- **What you are asked to do**: Write out exactly the lines below that run from the one containing "Calculations on Li3Sb(OH)6Cl2" through the one containing "According to r2SCAN meta-GGA, In3La3Rh2", both included, with no other lines.

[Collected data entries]
──────
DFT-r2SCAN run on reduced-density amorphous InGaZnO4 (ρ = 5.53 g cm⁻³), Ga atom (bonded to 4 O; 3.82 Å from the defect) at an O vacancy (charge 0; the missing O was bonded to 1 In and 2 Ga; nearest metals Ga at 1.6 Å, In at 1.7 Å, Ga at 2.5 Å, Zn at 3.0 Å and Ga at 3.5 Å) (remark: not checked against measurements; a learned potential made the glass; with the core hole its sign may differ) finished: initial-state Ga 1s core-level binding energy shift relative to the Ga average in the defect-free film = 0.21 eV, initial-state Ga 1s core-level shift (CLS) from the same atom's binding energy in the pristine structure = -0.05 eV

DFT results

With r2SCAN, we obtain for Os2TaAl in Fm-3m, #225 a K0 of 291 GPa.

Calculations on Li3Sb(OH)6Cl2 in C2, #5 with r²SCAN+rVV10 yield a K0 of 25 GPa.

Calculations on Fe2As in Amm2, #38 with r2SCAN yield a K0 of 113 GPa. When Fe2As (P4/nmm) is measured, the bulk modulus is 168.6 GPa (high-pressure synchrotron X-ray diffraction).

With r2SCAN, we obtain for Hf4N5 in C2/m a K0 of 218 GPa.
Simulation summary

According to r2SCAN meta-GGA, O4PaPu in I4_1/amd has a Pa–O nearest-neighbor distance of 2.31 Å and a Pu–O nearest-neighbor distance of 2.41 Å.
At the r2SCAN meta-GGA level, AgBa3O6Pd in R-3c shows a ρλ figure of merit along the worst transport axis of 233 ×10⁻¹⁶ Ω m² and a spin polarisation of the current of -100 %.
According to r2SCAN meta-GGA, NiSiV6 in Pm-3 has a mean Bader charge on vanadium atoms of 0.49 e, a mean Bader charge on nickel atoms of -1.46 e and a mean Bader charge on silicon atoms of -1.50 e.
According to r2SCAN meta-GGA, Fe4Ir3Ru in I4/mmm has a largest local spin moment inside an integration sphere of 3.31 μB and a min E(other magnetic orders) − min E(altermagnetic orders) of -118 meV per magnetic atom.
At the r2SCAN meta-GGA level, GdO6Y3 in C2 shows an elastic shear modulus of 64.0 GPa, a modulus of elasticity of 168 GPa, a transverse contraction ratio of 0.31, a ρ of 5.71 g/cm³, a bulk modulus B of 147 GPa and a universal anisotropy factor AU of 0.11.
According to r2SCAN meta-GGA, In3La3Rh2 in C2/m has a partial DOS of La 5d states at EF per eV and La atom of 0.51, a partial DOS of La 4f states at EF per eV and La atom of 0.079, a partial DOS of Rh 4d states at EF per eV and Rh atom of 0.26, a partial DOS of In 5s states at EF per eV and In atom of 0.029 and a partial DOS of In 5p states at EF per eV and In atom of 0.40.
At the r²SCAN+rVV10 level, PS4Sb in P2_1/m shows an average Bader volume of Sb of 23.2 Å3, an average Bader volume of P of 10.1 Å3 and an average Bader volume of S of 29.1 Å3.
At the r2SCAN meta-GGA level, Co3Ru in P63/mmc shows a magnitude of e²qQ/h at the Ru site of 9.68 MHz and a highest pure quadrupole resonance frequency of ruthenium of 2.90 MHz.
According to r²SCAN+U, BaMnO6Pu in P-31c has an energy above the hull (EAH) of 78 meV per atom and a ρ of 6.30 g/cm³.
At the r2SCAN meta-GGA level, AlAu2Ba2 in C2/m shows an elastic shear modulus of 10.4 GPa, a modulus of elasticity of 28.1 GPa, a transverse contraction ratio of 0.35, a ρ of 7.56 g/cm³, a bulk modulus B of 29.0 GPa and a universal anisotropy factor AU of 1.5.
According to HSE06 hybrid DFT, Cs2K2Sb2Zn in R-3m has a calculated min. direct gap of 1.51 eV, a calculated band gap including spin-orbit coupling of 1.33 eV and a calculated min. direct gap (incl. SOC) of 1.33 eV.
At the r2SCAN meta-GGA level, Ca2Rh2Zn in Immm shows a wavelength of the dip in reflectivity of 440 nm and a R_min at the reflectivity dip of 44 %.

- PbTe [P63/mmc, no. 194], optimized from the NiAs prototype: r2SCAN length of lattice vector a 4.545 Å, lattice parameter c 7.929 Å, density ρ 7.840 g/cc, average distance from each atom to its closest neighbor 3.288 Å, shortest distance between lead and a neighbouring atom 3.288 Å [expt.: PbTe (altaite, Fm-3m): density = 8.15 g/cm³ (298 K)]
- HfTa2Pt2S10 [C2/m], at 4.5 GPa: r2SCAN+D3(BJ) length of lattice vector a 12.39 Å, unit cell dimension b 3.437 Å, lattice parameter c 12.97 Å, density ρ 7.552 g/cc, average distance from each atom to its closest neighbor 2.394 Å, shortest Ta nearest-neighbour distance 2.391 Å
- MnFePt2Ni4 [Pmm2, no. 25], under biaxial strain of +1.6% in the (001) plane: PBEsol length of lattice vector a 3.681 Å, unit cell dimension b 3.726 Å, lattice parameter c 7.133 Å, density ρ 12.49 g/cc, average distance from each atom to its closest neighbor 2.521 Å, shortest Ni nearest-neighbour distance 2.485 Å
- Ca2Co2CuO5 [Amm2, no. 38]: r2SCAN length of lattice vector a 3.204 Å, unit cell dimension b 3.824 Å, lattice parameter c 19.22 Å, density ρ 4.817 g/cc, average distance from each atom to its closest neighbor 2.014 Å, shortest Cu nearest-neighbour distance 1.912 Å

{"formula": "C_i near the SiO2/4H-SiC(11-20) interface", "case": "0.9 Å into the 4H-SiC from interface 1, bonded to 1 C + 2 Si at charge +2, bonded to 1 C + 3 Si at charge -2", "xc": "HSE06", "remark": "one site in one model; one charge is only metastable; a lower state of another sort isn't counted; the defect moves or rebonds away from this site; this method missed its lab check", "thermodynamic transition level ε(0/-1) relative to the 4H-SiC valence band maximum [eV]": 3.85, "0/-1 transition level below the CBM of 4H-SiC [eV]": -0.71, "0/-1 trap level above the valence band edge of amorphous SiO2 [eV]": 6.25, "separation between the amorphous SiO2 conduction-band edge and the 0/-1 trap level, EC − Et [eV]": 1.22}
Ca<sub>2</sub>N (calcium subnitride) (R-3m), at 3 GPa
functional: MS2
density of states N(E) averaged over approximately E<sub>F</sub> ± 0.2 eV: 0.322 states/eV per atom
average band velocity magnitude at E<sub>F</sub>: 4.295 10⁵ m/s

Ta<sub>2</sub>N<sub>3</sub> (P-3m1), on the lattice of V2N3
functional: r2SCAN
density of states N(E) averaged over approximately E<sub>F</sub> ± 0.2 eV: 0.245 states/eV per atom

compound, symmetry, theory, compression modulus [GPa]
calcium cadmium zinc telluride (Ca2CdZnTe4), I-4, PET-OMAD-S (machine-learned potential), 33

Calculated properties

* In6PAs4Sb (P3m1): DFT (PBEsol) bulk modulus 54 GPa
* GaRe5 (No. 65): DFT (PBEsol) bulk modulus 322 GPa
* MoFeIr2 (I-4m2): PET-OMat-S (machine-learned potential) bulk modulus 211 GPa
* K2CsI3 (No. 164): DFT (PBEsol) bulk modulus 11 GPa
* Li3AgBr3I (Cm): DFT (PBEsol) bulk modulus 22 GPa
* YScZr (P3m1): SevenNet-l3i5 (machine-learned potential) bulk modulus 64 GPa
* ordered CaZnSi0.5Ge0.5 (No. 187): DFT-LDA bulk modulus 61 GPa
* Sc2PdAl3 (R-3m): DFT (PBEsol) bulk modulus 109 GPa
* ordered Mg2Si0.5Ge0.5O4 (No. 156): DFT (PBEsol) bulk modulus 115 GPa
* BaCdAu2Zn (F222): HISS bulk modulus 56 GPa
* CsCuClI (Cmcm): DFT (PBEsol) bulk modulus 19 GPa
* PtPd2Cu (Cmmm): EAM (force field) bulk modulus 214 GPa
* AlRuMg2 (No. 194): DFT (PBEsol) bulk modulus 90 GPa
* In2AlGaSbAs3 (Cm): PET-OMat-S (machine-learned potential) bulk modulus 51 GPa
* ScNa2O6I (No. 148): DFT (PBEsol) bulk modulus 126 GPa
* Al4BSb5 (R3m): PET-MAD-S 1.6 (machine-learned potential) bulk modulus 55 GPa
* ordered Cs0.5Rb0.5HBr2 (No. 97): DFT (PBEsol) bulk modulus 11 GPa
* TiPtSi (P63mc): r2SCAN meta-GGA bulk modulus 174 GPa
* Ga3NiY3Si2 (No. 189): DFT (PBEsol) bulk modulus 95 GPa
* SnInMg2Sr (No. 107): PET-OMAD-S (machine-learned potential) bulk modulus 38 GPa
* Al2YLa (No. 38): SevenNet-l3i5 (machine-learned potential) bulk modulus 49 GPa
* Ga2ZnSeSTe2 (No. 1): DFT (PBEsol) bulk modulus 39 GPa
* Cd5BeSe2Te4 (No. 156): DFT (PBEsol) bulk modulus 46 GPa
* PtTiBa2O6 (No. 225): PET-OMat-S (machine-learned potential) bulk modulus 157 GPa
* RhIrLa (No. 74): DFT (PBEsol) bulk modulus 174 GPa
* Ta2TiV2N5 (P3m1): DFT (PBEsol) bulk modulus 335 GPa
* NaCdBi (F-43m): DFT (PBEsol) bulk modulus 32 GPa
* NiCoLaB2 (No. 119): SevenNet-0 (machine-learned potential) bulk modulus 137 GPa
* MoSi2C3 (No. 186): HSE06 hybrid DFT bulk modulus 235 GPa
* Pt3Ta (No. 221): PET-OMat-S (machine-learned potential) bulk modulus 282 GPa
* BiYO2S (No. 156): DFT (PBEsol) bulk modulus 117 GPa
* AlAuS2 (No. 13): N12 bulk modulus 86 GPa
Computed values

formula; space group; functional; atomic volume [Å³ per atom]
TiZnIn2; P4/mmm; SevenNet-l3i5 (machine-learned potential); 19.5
──────
- **Written response**:
Calculations on Li3Sb(OH)6Cl2 in C2, #5 with r²SCAN+rVV10 yield a K0 of 25 GPa.

Calculations on Fe2As in Amm2, #38 with r2SCAN yield a K0 of 113 GPa. When Fe2As (P4/nmm) is measured, the bulk modulus is 168.6 GPa (high-pressure synchrotron X-ray diffraction).

With r2SCAN, we obtain for Hf4N5 in C2/m a K0 of 218 GPa.
Simulation summary

According to r2SCAN meta-GGA, O4PaPu in I4_1/amd has a Pa–O nearest-neighbor distance of 2.31 Å and a Pu–O nearest-neighbor distance of 2.41 Å.
At the r2SCAN meta-GGA level, AgBa3O6Pd in R-3c shows a ρλ figure of merit along the worst transport axis of 233 ×10⁻¹⁶ Ω m² and a spin polarisation of the current of -100 %.
According to r2SCAN meta-GGA, NiSiV6 in Pm-3 has a mean Bader charge on vanadium atoms of 0.49 e, a mean Bader charge on nickel atoms of -1.46 e and a mean Bader charge on silicon atoms of -1.50 e.
According to r2SCAN meta-GGA, Fe4Ir3Ru in I4/mmm has a largest local spin moment inside an integration sphere of 3.31 μB and a min E(other magnetic orders) − min E(altermagnetic orders) of -118 meV per magnetic atom.
At the r2SCAN meta-GGA level, GdO6Y3 in C2 shows an elastic shear modulus of 64.0 GPa, a modulus of elasticity of 168 GPa, a transverse contraction ratio of 0.31, a ρ of 5.71 g/cm³, a bulk modulus B of 147 GPa and a universal anisotropy factor AU of 0.11.
According to r2SCAN meta-GGA, In3La3Rh2 in C2/m has a partial DOS of La 5d states at EF per eV and La atom of 0.51, a partial DOS of La 4f states at EF per eV and La atom of 0.079, a partial DOS of Rh 4d states at EF per eV and Rh atom of 0.26, a partial DOS of In 5s states at EF per eV and In atom of 0.029 and a partial DOS of In 5p states at EF per eV and In atom of 0.40.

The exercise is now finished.